Investigations have been going on since last year, but the two managers could not be charged because they moved to the High Court seeking to stop prosecution but the case was thrown out by Mr Justice Mohammed Warsame.
The complaint against the managers was lodged by businessman Mohamed Abubakar who asked the police to investigate an alleged forgery of charge and registration of a title of Nairobi Hotel Downtown belonging to his family.
The title had been charged to the bank by the late Mohamed Habib after he borrowed a loan of Sh7.5 million from the bank.
By the time he died in 2007, he had repaid Sh6.5 million, but the bank was still claiming Sh105 million.
The hotel was later sold on December 15, 2008 to a businessman John Kariuki Ngururi for Sh60.5 million and thereafter, Mr Abubakar was ordered to pay monthly rent to the new owner. Mr Abubakar claims the two senior managers signed the charge as directors of the bank and the charge was a clear forgery as Habib died in June 17, 2007 but it was signed and executed in December 31, 2008.
The two are alleged to have unlawfully varied terms of the agreement on property LR208/4356 and forwarded it to the bank on February 25, 2009.
On March 30, Mr Justice Warsame threw out an application by the bank and directed the Director of Public Prosecutions (DPP) Keriako Tobiko and the Criminal Investigations Department (CID) to arrest and arraign in court Mr Monari and Mr Aroko for alleged forgery.

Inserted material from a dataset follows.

First-principles data

We ran r²SCAN on Al$_{4}$InP$_{5}$(510) surface [Cmc2$_{1}$] and found that its surface formation energy is 0.9 J m-2. We ran r²SCAN on the (001) surface of ZnSnN2 [P-4m2] (remark: may be polar) and found that its surface formation energy is 1.4 J m-2. We ran r²SCAN on BeRhMg$_{2}$B$_{5}$(101) surface [Pbam] and found that its surface formation energy is 1.8 J m-2. We ran r²SCAN on the (031) surface of Tb3Pd3Ga8 [Imm2] and found that its surface formation energy is 1.2 J m-2. When the (001) surface of Hf5Pb2H4 [I4/mmm] is calculated with r²SCAN, the surface formation energy is 0.1 J m-2. When Ta$_{2}$Zn$_{2}$Ca$_{3}$SiO$_{12}$(211) surface [I4$_{1}$/acd] is calculated with r²SCAN, the surface formation energy is 1.5 J m-2. When YLaN$_{2}$(001) surface [Pna2$_{1}$] is calculated with r²SCAN (remark: may be polar), the surface formation energy is 1.0 J m-2. When the (11-1) surface of Hf2Zr4SiBr12 [P-1] is calculated with r²SCAN+rVV10 (remark: perhaps lowered by a distortion), the surface formation energy is 0.3 J m-2. When RhZrAs(210) surface [Pnma] is calculated with r²SCAN, the surface formation energy is 1.4 J m-2. When Rh$_{2}$NiV$_{5}$(111) surface [P$\bar{4}$m2] is calculated with r²SCAN, the surface formation energy is 2.7 J m-2. We ran r²SCAN+rVV10 on the (20-1) surface of Sb7Te [C2/m] and found that its surface formation energy is 0.4 J m-2. When Cu$_{3}$POSe$_{3}$(11$\bar{1}$) surface [Cm] is calculated with r²SCAN, the surface formation energy is 0.3 J m-2. When Re$_{3}$W$_{4}$Ta$_{3}$Li$_{4}$N$_{16}$(100) surface [Amm2] is calculated with PBEsol (remark: may be polar), the surface formation energy is 2.2 J m-2. When AlWTi$_{2}$(111) surface [Fm$\bar{3}$m] is calculated with r²SCAN, the surface formation energy is 2.5 J m-2. We ran r²SCAN on Cu$_{4}$S$_{3}$(11$\bar{2}$0) surface [P6$_{3}$/m] and found that its surface formation energy is 0.4 J m-2. When Al$_{7}$Rh$_{5}$Sc(010) surface [Imm2] is calculated with PBEsol, the surface formation energy is 1.7 J m-2. When Tc$_{2}$Mo$_{2}$Ti$_{3}$(11$\bar{2}$3) surface [R$\bar{3}$m] is calculated with r²SCAN, the surface formation energy is 3.0 J m-2. We ran r²SCAN on AgCa$_{3}$O(210) surface [Pm$\bar{3}$m] and found that its surface formation energy is 0.8 J m-2. When V$_{4}$Ag$_{2}$CaO$_{12}$(111) surface [P4/nbm] is calculated with r²SCAN, the surface formation energy is 0.5 J m-2. We ran r²SCAN on In$_{3}$Cu$_{3}$Pd$_{4}$Ni$_{2}$(101) surface [I4/mmm] (treated as non-magnetic) and found that its surface formation energy is 1.5 J m-2. We ran r²SCAN on the (0001) surface of Zr4Mn3Fe3CoRu [P3m1] and found that its surface formation energy is 2.2 J m-2. When Cd$_{5}$Te$_{4}$Se(10$\bar{1}$0) surface [P3m1] is calculated with r²SCAN+rVV10, the surface formation energy is 0.3 J m-2. We ran r²SCAN+U+rVV10 on a (0001)-oriented surface of Cr$_{18}$Si$_{5}$O$_{33}$(CH$_{3}$)$_{5}$(BO$_{3}$) [P3] and found that its surface formation energy is 0.1 J m-2. When the (100) surface of Bi3B4Br5 [P1] is calculated with r²SCAN+rVV10 (remark: perhaps lowered by a distortion), the surface formation energy is 0.4 J m-2.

The court heard during the earlier hearing that the replacement of the charge on the title and the subsequent transfer of the property could only have been achieved through fraud by officials at the bank and lands registry.
Mr Abubakar submitted through his lawyer that his father had repaid Sh6.29 million which covered 90 per cent of the principal sum when the bank exercised its statutory power of sale.
He was also aggrieved by the compound interest rate of 34 per cent per annum charged on the loan.
Justice Warsame said evidence adduced disclosed criminal acts and omissions “which must be investigated, prosecuted, and determined by the court.”
A valuation report put the market value of the four-storey building located along Nairobi’s Mokhtar Dadar Street behind Nakumatt Lifestyle at Sh105 million.
Mr Abubakar’s application followed the invasion of the premises by Kindest Auctioneers on alleged instructions of Mr Ngururi to levy distress for Sh8.8 million rent arrears.